The intelligence community has known for months about planned attacks by al-Qaida on American interests including embassies, according to a report in The Washington Free Beacon
"Al-Qaida 'chatter' about coming terrorist operations, mainly against 22 U.S. embassies and consulates, and threats to attack or bomb officials in the Middle East and elsewhere were widely reported in classified intelligence reports over several months. The report said an attack was planned for Sunday, although no attack was carried out," writes Free Beacon intelligence reporter Bill Gertz.
While administration and congressional officials have cited intercepted communications between the head of al-Qaida in Pakistan and affiliates in Yemen to justify the closures
, Gertz says intelligence officials have expressed concern that the closures are a political response.
"Why is this coming out now?" asked one official with access to terrorist threat data, Gertz reported. "Is the administration trying to suck up news coverage with the embassy threats to distract attention from what the CIA was doing in Benghazi?"
In a Worldwide Travel alert
issued on August 2, the State Department explained that current information "suggests that al-Qaida and affiliated organizations continue to plan terrorist attacks both in the region and beyond, and that they may focus efforts to conduct attacks in the period between now and the end of August."
The State Department
issued a specific travel warning for Yemen on Tuesday, advising Americans in the country to "be aware of their surroundings whether in their residences or moving about, make their own contingency emergency plans." State and administration officials have been silent on what measures, if any, will be taken after the alert expires on August 31.

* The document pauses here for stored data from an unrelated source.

crystal; space group; functional; ρλ [×10⁻¹⁶ Ω m²]
Ba2PuIrO6; R-3; ML-r2SCAN; 153
CaGa2Pt9O7; P4/mmm, tetragonal; ML-r2SCAN; 28
Al5Re6Cu; P-6m2, hexagonal; ML-r2SCAN; 13
CaIrGa4; Pmma; ML-r2SCAN; 24
SnCo8; I4/mmm, tetragonal; ML-r2SCAN; 11
Sc2Mg7; Cmcm, orthorhombic; ML-r2SCAN; 20
Ga2Mn5B4; Fmmm; ML-r2SCAN; 24
Cr2Pd3Cu; P4/mmm, tetragonal; ML-r2SCAN; 14
CoGaSn; I4/mmm, tetragonal; ML-r2SCAN; 17
HfPdAl2; Ima2, orthorhombic; ML-r2SCAN; 32
Mn4CNS2; P-3m1, trigonal; ML-r2SCAN; 31
Ca2Co4AlSi3; P-4m2, tetragonal; ML-r2SCAN; 18
Y5In4Ga; P4/mmm, tetragonal; ML-r2SCAN; 24
Mg2Sn2Ge3W2; C2/m, monoclinic; ML-r2SCAN; 28
ScUZn3; P-6c2; ML-r2SCAN; 31
Sc4Ta3As2CN4; P6/mmm, hexagonal; ML-r2SCAN; 22
Sr3CuP4; Immm, orthorhombic; ML-r2SCAN; 51
V6PtAu5; Cm; ML-r2SCAN; 19
ZnAg2MnS4; I-42m; ML-r2SCAN; 41
CoTiN2; I41/amd, tetragonal; ML-r2SCAN; 18
Zr4SnGeC2; P-6m2, hexagonal; ML-r2SCAN; 16
Co2AlZn; Cmm2, orthorhombic; ML-r2SCAN; 14
BaSrPdGe; R3m; ML-r2SCAN+rVV10; 38
Pd2P; P-3m1, trigonal; ML-r2SCAN; 11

Learned estimates of DFT results for possibly hypothetical materials:

CaSb₂ (calcium diantimonide) [Pa-3], (210) surface by ML-r2SCAN+rVV10 => E_surf 0.55 J m-2
TiNbRu2 [Fm-3m], (221) surface by ML-DFT-PBEsol => E_vac − EF 4.03 eV
Ba4NdIr3O12 [P1] by ML-DFT-r2SCAN (remark: without LO-TO splitting) => top zone-centre optical mode 750 cm-1
thallium titanium oxide (Tl₅Ti₈O₁₈) [Pm] by ML-DFT-r2SCAN => shear modulus 28.9 GPa
copper rhenium chloride (CuReCl₄) [P6₃/mmc] by ML-r2SCAN+rVV10 => electron effective mass 3.1 m_0
rhombohedral CuInO₂(01-12) with a trigonal CaI₂(0001) overlayer by ML-r2SCAN+rVV10 (remark: this method failed a lab check) => interfacial work of separation 0.31 J m-2
calcium silver bismuth telluride (CaAgBiTe₃) [P2₁/m], hydrogen at an interstitial site, in the growth that favours it most by ML-r2SCAN+rVV10 with HSE06 band edges (remark: further charges may be stable) => formation energy for EF in the middle of the band gap 1.74 eV
B2 YAg(110) with a body-centered tetragonal In(001) overlayer by ML-r2SCAN+rVV10 (remark: this method failed a lab check) => interfacial work of separation 1.89 J m-2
# Predictions of a model fitted to DFT for real and hypothetical materials

## iron(100)/1L WSSe (Se side down) contact
ML-r2SCAN+rVV10 results
unrelaxed interfacial cleavage energy: 0.92 J/m²

## vanadium diselenide/1L α-In2Se3 (tetrahedral indium down) contact
ML-r2SCAN+rVV10 results
unrelaxed interfacial cleavage energy: 0.24 J/m²

## ruthenium(0001)/1L h-BN contact
ML-r2SCAN+rVV10 results
unrelaxed interfacial cleavage energy: 0.46 J/m²

## monolayer Bi2Te3 on TaN(110)
ML-r2SCAN+rVV10 results
unrelaxed interfacial cleavage energy: 2.73 J/m²

## monolayer MoSSe (Se side down) on MoSi2(110)
ML-r2SCAN+rVV10 results
unrelaxed interfacial cleavage energy: 0.77 J/m²

## monolayer SnSe2 on Td-WTe2
ML-r2SCAN+rVV10 results
unrelaxed interfacial cleavage energy: 0.25 J/m²

## magnesium(0001)/1L tin diselenide contact
ML-r2SCAN+rVV10 results
unrelaxed interfacial cleavage energy: 6.53 J/m²

## monolayer SnSe on 1T-TaSe2
ML-r2SCAN+rVV10 results
unrelaxed interfacial cleavage energy: 0.39 J/m²

## monolayer Sb2Te3 on Ru(0001)
ML-r2SCAN+rVV10 results
unrelaxed interfacial cleavage energy: 1.99 J/m²

## silver(110)/1L h-BN contact
ML-r2SCAN+rVV10 results
unrelaxed interfacial cleavage energy: 0.39 J/m²

## zirconium ditelluride/1L tungsten disulfide contact
ML-r2SCAN+rVV10 results
unrelaxed interfacial cleavage energy: 0.27 J/m²

## zinc(0001)/1L WSSe (S side down) contact
ML-r2SCAN+rVV10 results
unrelaxed interfacial cleavage energy: 0.45 J/m²

## titanium disulfide/1L MoSSe (S side down) contact
ML-r2SCAN+rVV10 results
unrelaxed interfacial cleavage energy: 0.29 J/m²

## rhenium(10-10)/1L tungsten diselenide contact
ML-r2SCAN+rVV10 results
unrelaxed interfacial cleavage energy: 1.28 J/m²

## molybdenum(110)/1L tin selenide contact
ML-r2SCAN+rVV10 results
unrelaxed interfacial cleavage energy: 3.83 J/m²

## titanium ditelluride/1L WSi2N4 contact
ML-r2SCAN+rVV10 results
unrelaxed interfacial cleavage energy: 0.28 J/m²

Task: estimate the ML-r²SCAN result for Co3CrN3 in Pm-3m, No. 221.
Answer: magnetic moment per atom 0.008 μ_B/atom

Q: What does ML-r²SCAN give for a neutral iron monovacancy in InFe3 in P6_3/mmc, No. 194 (Fe-rich)?
A: The formation energy before geometry optimization is 1.07 eV.

Q: What does ML-r²SCAN give for Ca3ZrIr2O9 in P6_3/mmc, No. 194 (at 300 K)?
A: The ω at 50% κph accumulation is 67.8 cm⁻¹.

Task: estimate the ML-r²SCAN result for SrZrN2 in P21/c.
Answer: stabilisation energy of the hole polaron 131 meV

Q: What does ML-r²SCAN give for Os9PdGe2 in P4/mmm, No. 123?
A: The interband imaginary permittivity ε″ at 3 eV is 22.7.

Q: What does ML-r²SCAN give for SrGaAuZn2 in Imm2?
A: The AU is 1.03.

Task: estimate the ML-r²SCAN result for AlSi5Pd3Pt3 in Pbam, No. 55.
Answer: avg. Im ε_inter for λ from 800 to 2500 nm 25.3

Q: What does ML-r²SCAN give for SrYTaCo3 in Fmmm, No. 69?
A: The density of states at the Fermi level with spin-orbit coupling is 0.456 per eV per atom.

ML-r²SCAN with HSE06 band edges predicts that N on O's site in LiNbO3 (R3c) (in the growth that favours it most) (remark: further charges may be stable) has a formation energy with Fermi level in mid gap of 2.26 eV.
A fitted model's guesses.

ML-r2SCAN+rVV10 predicts that body-centered cubic Mo(110)/TiSi2(010) (Fddd) (remark: this method failed a lab check) has an ideal work of separation (W_sep) of 4.26 J/m².
ML-r2SCAN+rVV10 predicts that cubic LuMg(100)/γ-KNO3(11-20) (remark: this method failed a lab check) has an ideal work of separation (W_sep) of 5.56 J/m².
ML-r2SCAN+rVV10 gives scheelite-type CaZnF4(001)/monoclinic Nb2O5(111) (remark: this method failed a lab check) an ideal work of separation (W_sep) of 1.01 J/m².
ML-r2SCAN+rVV10 gives chalcopyrite AgInTe2(001)/tetragonal SnO2(100) (remark: this method failed a lab check) an ideal work of separation (W_sep) of 0.72 J/m².
ML-r2SCAN+rVV10 predicts that rhombohedral AgInO2(01-12)/antiferroelectric PbZrO3(001) (remark: this method failed a lab check) has an ideal work of separation (W_sep) of 1.50 J/m².
ML-r2SCAN+rVV10 gives hexagonal Tb(0001)/rhombohedral CdCN2(01-12) (remark: this method failed a lab check) an ideal work of separation (W_sep) of 2.51 J/m².
ML-r2SCAN+rVV10 gives hexagonal NbAu2(10-11)/orthorhombic ScAlN2(010) [wurtzite (10-10)] (remark: this method failed a lab check) an ideal work of separation (W_sep) of 2.45 J/m².
ML-r2SCAN+rVV10 gives I-42m Cu2CdSiTe4(001) on F-43m GaAs(110) (remark: this method failed a lab check) an ideal work of separation (W_sep) of 0.41 J/m².
ML-r2SCAN+rVV10 predicts that orthorhombic Ru4Si3(001)/body-centered cubic W(110), coincidence cell 3 (remark: this method failed a lab check) has an ideal work of separation (W_sep) of 5.05 J/m².
ML-r2SCAN+rVV10 gives face-centered cubic Ac(100)/rhombohedral Bi2Te3(0001) (remark: this method failed a lab check) an ideal work of separation (W_sep) of 1.75 J/m².
ML-r2SCAN+rVV10 gives P63/mmc Zr(10-10) on Fm-3m CsF(110) (remark: this method failed a lab check) an ideal work of separation (W_sep) of 0.95 J/m².
ML-r2SCAN+rVV10 predicts that trigonal SrZn2As2(10-11)/monoclinic Ba2TiO4(10-1) (remark: this method failed a lab check) has an ideal work of separation (W_sep) of 0.83 J/m².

While not suggesting politics played a role in the closures, former U.S. ambassador to Mauritius, Seychelles and Comoros John Price expressed confusion as to why the administration went public with the threats.
"We've had threats, but we never went to the media with them and we didn't deal with it the way it's being dealt with today," he said on Fox News
. Price also wondered why the embassies in Nigeria have remained open despite al-Shabaab's presence.